» **WORK TO COMPLETE**:
The lines below starting at the line containing "When the SrMgGe3(1" and ending at the line containing "When the Sr2MnO3Cl(1" are to be repeated exactly, with both ends kept and nothing else added.

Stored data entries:
*** Begin section ***

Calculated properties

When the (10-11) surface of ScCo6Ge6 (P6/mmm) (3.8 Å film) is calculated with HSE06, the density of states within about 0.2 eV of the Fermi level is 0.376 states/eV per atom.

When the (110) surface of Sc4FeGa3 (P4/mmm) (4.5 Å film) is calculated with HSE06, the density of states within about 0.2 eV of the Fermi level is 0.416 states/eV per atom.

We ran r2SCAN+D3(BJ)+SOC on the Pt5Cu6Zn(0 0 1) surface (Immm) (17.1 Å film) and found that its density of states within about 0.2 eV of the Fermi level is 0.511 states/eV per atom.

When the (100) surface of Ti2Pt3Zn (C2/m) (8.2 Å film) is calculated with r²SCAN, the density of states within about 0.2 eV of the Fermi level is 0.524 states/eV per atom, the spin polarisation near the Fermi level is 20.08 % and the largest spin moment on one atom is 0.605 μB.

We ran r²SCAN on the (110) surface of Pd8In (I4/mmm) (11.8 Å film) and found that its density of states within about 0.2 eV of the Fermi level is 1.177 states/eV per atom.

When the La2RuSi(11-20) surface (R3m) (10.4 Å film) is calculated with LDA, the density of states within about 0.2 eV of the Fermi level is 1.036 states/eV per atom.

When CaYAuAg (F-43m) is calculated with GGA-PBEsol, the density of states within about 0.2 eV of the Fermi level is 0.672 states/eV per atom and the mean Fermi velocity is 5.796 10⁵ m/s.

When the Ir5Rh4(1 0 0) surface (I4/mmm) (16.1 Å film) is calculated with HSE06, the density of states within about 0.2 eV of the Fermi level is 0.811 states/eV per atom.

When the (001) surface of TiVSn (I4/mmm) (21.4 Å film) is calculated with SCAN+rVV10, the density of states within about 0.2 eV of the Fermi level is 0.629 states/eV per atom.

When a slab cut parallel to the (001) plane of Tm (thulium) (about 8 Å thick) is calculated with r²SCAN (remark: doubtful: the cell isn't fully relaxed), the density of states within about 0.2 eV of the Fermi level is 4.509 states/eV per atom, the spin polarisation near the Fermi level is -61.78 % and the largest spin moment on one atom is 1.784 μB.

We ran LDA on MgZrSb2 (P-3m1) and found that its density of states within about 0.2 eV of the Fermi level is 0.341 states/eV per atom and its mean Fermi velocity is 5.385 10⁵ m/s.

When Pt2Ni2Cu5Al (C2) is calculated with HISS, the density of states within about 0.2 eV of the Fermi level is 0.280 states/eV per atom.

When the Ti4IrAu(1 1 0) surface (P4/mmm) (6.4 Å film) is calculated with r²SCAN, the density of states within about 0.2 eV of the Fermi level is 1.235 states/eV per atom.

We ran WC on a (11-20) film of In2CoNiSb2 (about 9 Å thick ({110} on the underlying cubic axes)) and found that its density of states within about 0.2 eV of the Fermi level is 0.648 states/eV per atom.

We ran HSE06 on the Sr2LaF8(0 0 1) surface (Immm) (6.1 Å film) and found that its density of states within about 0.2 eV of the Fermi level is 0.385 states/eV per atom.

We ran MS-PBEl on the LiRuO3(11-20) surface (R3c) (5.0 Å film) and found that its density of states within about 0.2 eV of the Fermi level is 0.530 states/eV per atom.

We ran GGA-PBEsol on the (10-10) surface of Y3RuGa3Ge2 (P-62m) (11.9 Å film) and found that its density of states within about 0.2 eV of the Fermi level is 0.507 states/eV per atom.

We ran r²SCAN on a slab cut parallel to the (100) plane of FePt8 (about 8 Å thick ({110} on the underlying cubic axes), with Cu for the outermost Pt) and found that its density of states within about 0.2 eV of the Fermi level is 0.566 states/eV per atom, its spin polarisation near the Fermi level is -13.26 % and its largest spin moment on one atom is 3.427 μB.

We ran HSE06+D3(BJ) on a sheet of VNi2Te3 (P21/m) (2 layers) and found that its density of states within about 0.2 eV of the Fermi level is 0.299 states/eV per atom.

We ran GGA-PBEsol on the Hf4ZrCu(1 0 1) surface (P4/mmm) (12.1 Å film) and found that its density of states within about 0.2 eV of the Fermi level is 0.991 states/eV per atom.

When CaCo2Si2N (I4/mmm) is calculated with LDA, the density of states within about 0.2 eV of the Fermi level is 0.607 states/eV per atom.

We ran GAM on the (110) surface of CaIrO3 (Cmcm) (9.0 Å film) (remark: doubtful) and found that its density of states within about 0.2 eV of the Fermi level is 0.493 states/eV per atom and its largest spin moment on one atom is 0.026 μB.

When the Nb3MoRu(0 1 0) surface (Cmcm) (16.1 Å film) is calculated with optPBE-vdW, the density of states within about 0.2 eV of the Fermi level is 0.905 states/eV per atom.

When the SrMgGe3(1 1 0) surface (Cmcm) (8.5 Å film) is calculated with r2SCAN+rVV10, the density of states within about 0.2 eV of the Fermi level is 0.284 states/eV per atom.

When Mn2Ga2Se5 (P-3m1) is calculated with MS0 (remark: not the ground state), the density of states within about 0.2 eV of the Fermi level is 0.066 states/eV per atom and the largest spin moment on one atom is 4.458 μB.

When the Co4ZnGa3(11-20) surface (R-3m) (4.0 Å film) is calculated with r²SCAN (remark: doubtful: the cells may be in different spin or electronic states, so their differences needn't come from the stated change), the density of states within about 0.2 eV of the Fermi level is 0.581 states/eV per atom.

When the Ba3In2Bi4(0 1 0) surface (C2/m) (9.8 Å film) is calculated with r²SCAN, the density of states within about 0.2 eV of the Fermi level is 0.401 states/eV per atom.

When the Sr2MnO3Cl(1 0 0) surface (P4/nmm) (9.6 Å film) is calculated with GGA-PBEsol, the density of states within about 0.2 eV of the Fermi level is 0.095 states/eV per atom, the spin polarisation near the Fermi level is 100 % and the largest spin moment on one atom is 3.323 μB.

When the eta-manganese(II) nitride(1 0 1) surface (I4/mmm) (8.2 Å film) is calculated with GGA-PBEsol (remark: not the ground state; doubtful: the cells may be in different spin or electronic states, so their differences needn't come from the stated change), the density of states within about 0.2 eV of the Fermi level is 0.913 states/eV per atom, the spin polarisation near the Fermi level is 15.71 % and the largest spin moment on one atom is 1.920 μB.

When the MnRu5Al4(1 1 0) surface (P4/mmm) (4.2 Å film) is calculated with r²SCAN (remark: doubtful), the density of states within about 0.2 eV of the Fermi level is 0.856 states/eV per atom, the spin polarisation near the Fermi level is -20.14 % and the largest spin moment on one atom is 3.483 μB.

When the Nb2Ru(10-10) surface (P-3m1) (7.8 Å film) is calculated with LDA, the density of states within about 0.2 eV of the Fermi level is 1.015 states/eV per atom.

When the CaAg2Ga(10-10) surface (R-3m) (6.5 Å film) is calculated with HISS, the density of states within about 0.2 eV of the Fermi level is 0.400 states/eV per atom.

*** End section ***
*** Begin section ***

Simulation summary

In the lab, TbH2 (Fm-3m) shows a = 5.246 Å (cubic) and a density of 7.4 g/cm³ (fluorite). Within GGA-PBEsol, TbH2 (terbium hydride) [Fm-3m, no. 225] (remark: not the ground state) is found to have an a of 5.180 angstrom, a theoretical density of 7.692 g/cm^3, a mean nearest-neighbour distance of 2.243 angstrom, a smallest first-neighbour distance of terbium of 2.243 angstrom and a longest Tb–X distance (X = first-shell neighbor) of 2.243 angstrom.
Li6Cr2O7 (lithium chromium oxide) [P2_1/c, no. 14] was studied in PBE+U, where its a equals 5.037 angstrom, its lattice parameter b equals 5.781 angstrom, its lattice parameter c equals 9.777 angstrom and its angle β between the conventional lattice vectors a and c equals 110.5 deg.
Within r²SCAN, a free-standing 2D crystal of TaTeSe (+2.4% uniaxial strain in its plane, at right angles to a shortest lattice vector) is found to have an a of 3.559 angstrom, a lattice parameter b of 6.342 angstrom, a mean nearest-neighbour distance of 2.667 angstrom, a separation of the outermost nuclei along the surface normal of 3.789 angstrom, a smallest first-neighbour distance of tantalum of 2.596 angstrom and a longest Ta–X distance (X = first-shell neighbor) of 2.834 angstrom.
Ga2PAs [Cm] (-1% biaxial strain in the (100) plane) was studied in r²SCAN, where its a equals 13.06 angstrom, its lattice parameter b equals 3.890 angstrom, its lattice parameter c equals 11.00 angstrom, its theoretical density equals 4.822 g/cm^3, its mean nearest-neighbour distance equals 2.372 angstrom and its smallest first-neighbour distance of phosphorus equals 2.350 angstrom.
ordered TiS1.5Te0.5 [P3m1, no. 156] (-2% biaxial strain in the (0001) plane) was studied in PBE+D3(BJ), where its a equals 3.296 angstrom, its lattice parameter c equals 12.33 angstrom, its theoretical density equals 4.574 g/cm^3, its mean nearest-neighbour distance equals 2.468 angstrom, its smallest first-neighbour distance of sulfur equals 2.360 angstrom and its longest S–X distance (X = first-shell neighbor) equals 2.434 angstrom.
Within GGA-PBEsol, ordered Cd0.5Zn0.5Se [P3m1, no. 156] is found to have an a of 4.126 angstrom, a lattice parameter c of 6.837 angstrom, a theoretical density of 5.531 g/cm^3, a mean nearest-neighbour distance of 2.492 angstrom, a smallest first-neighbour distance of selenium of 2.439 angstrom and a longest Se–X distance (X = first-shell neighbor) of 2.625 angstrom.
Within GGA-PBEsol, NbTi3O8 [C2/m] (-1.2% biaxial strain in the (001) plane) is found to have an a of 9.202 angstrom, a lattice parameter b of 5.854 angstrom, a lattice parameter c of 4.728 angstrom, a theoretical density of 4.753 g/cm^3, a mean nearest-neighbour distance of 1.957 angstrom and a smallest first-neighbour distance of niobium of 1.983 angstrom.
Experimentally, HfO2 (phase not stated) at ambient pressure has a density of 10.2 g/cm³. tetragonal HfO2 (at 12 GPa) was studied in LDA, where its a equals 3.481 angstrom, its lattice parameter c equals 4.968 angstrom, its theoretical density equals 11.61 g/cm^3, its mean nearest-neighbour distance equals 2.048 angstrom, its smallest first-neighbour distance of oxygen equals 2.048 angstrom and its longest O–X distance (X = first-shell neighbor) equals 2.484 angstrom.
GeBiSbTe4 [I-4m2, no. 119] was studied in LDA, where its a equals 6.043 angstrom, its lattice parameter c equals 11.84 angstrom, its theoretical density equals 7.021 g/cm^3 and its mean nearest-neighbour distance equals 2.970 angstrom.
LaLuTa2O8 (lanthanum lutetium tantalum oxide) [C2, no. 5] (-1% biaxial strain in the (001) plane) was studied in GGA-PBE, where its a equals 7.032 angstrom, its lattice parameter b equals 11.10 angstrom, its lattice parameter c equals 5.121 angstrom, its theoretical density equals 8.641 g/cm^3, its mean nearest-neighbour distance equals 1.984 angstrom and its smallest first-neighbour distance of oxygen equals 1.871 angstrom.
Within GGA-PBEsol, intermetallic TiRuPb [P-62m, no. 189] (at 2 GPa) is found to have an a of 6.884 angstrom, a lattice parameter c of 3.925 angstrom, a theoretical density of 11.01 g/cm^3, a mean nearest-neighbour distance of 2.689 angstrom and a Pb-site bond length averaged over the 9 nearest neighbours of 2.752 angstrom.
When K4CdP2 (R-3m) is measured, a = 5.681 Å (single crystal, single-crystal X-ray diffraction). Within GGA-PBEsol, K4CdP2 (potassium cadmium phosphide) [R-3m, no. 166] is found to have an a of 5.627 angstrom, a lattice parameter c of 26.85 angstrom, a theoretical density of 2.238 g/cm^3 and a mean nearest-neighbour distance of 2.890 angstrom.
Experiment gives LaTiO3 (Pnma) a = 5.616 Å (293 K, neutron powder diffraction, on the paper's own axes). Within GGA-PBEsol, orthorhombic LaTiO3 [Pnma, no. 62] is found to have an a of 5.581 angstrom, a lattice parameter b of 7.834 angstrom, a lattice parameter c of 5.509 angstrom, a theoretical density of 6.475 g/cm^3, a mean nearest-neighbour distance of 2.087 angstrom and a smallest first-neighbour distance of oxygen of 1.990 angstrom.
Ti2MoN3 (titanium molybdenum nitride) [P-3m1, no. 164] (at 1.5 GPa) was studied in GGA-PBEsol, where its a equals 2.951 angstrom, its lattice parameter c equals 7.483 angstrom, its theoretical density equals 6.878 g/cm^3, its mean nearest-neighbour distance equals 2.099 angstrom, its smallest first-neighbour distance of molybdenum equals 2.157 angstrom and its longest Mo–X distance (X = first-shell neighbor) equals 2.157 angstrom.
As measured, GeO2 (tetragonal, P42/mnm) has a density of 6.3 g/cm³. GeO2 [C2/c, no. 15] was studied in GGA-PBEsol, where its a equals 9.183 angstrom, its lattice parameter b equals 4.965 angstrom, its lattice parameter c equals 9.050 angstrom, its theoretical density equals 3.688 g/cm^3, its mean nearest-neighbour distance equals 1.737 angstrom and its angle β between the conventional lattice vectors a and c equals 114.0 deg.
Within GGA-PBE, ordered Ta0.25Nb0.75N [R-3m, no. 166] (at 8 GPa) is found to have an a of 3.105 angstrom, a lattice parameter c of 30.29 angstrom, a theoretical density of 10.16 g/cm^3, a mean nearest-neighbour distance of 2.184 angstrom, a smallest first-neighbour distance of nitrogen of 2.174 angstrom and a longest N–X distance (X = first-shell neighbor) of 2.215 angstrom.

*** End section ***

» **YOUR RESPONSE**:
When the SrMgGe3(1 1 0) surface (Cmcm) (8.5 Å film) is calculated with r2SCAN+rVV10, the density of states within about 0.2 eV of the Fermi level is 0.284 states/eV per atom.

When Mn2Ga2Se5 (P-3m1) is calculated with MS0 (remark: not the ground state), the density of states within about 0.2 eV of the Fermi level is 0.066 states/eV per atom and the largest spin moment on one atom is 4.458 μB.

When the Co4ZnGa3(11-20) surface (R-3m) (4.0 Å film) is calculated with r²SCAN (remark: doubtful: the cells may be in different spin or electronic states, so their differences needn't come from the stated change), the density of states within about 0.2 eV of the Fermi level is 0.581 states/eV per atom.

When the Ba3In2Bi4(0 1 0) surface (C2/m) (9.8 Å film) is calculated with r²SCAN, the density of states within about 0.2 eV of the Fermi level is 0.401 states/eV per atom.

When the Sr2MnO3Cl(1 0 0) surface (P4/nmm) (9.6 Å film) is calculated with GGA-PBEsol, the density of states within about 0.2 eV of the Fermi level is 0.095 states/eV per atom, the spin polarisation near the Fermi level is 100 % and the largest spin moment on one atom is 3.323 μB.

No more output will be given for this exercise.